We see it has a "snapshot_version", the relative pathname in "relpath", the "modification-time" (in seconds-since-the epoch), some author information and a list of parents.

The “parents” list contains Capability strings for other Snapshot objects. In the case of "grumpy-cat.jpeg" we can see that someone has added a colour version and that the black and white version has no parents (so is the only version).

Name Mangling

Note that the top-level filenames will not always match what is in "relpath": "..." because the on-Grid view is “flattened”: any subdirectories within the Folder become a single top-level name. Part of the reason for this is to avoid having to recursively visit an unknown number of subdirectories.

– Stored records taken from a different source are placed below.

At the ML-r2SCAN level, the (112) surface of DyTaBi2 [Pnma] shows a surface energy per unit area of 0.75 J m-2.

According to ML-r2SCAN, Ti₄MoGe₃ [P6₃22, #182] has a formation enthalpy of -0.61 eV atom⁻¹.

At the ML-r2SCAN level, a neutral B vacancy in Dy3B2N5 [P21/c] (B-rich) shows a formation enthalpy of 5.53 eV.

At the ML-HSE06 level, substitutional oxygen on the tellurium site in ordered CdTe₀.₅Se₀.₅ [I4̄2d, #122] (remark: further charges may be stable) shows a (0/+) CTL above the VBM of 0.01 eV.

According to ML-r2SCAN, RhGa on GaAs(001) has a specific interfacial energy of 1.07 J m-2.

According to ML-r2SCAN+rVV10, the (112) surface of SrAg6Ge2 [P4/mmm] has a surface energy per unit area of 1.08 J m-2.

According to ML-r2SCAN+U, Gd2Fe3MoPd2O13 [P21] has a formation enthalpy of -2.02 eV atom⁻¹.

At the ML-r2SCAN level, largely disordered PbTa deposited on amorphous Al₂O₃ (remark: a learned potential made the glass) shows an unrelaxed work of adhesion of 0.59 J m-2.

At the ML-r2SCAN with HSE06 band edges level, an arsenic-site vacancy in KZn₄Sb₃As₆ [C222₁, #20] (in the growth that favours it most) (remark: further charges may be stable) shows an E_form (EF at midgap) of 1.38 eV.

According to ML-r2SCAN, Zr₂Ti₂C₃ [R3̄m, #166] has a shear modulus of 110 GPa.

At the ML-r2SCAN+rVV10 level, FrHgIrCl6 [P312] shows a predicted bandgap energy of 2.14 eV.

According to ML-r2SCAN+rVV10, the (100) surface of CuInGeTe4 [I-4] has an E_vac − E_VBM of 4.99 eV.

According to ML-r2SCAN, NbPt deposited on amorphous SiO₂ (remark: a learned potential made the glass; this method failed a lab check) has an EWF of 4.32 eV.

According to ML-r2SCAN with HSE06's shift, InSiSeS glass (atomic ratio In:Si:Se:S = 28:5:27:40) (remark: a learned potential made the glass; this method failed a lab check) has a predicted E_Tauc of 1.75 eV.

According to ML-r2SCAN, the Ni–SiGe (001) interface has a specific interfacial energy of -0.77 J m-2.

At the ML-r2SCAN+rVV10 with HSE06 band edges level, monolayer ZrS3 on Mo(111) (remark: this method failed a lab check) shows an electron Schottky barrier of 0.03 eV.

At the ML-r2SCAN level, Y₆Ir₅Si [Immm, #71] shows a plasma frequency of 3.73 eV.

According to ML-r2SCAN, the (110) surface of Ba2BeSi2O7 [C2/c] has an E_vac − E_VBM of 6.07 eV.

At the ML-r2SCAN level, W₃Bi deposited on amorphous ZrO₂ (remark: a learned potential made the glass) shows an unrelaxed work of adhesion of 0.37 J m-2.

According to ML-r2SCAN, Bi₂O₂(MoO₄) [Ccce, #68] (at 300 K) has an isotopically pure lattice thermal conductivity of 1.67 W/mK.

According to ML-r2SCAN, a neutral silicon-site vacancy in FeCoSi [Pnma, #62] (Si-rich) has a formation enthalpy of 2.20 eV.

According to ML-r2SCAN, a neutral magnesium-site vacancy in Mg₂Ag₅Co₅ [C2/m, #12] (Mg-rich) has a formation enthalpy of 1.47 eV.

At the ML-r2SCAN and r2SCAN+rVV10 level, RbSb [P212121] shows a static εr of 10.1.

According to ML-r2SCAN, Ru₂Au₄Ga [C2/m, #12] has a plasma frequency of 3.99 eV.

At the ML-r2SCAN+rVV10 with HSE06 band edges level, Si₂CN₄ (100) [Aea2] grown on KAuO₂ (010) [Pmmm] shows a valence band offset (Si₂CN₄ relative to KAuO₂) of -2.68 eV.

At the ML-r2SCAN+rVV10 level, the FeTe homobilayer (remark: this method failed a lab check) shows an interlayer separation energy of 0.324 J m-2.

According to ML-r2SCAN, quasi-harmonic to first order, MgAl₃InNi₂₁ [P6₃mc, #186] has an αV/3 at room temperature (r2SCAN) of 11.7 ×10⁻⁶ K⁻¹.

According to ML-r2SCAN, crystalline Ru3Zr on amorphous Al2O3 with 4.5 O/nm² between them (remark: a learned potential made the glass; this method failed a lab check) has an EWF of 4.51 eV.

According to ML-r2SCAN, the (110) surface of Zn2HfO4 [P4122] has a surface energy per unit area of 1.15 J m-2.

At the ML-r2SCAN level, glassy CoTaB (atomic ratio Co:Ta:B = 52:18:30) (remark: a learned potential made the glass) shows a formation energy of -0.12 eV atom⁻¹.

According to ML-r2SCAN, Rb₂Li₂PuO₄ [Imma, #74] has a formation enthalpy of -2.31 eV atom⁻¹.

According to ML-r2SCAN, the (10-10) surface of NaPtGa2 [P-3m1] has an E_vac − EF of 3.18 eV.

This flattening procedure is found in magic_folder/magicpath.py and replaces / characters with @_ (and @ with @@).

This makes the @metadata filenames “invalid”, and thus special. This is the only such special name in version 1. (If a folder actually contained a user file called @metadata then it would get the name @@metadata in the Personal folder).

Authors

The author information is usable, but there is not yet a way to collect and examine who are legitimate authors of Snapshots (that is, “Public Key Infrastructure” or PKI). The Snapshots Design document describes how the signatures are produced and how to verify them – but as you can see the public keys are simply in the metadata.

Clients could already use this to see if authorship change. A future version of the software will add some way to manage, verify, revoke and move author keys.

One such use-case could be a single human who uses multiple devices: they may wish to show they authored changes from multiple Participant devices (which would still have different Personal capabilities).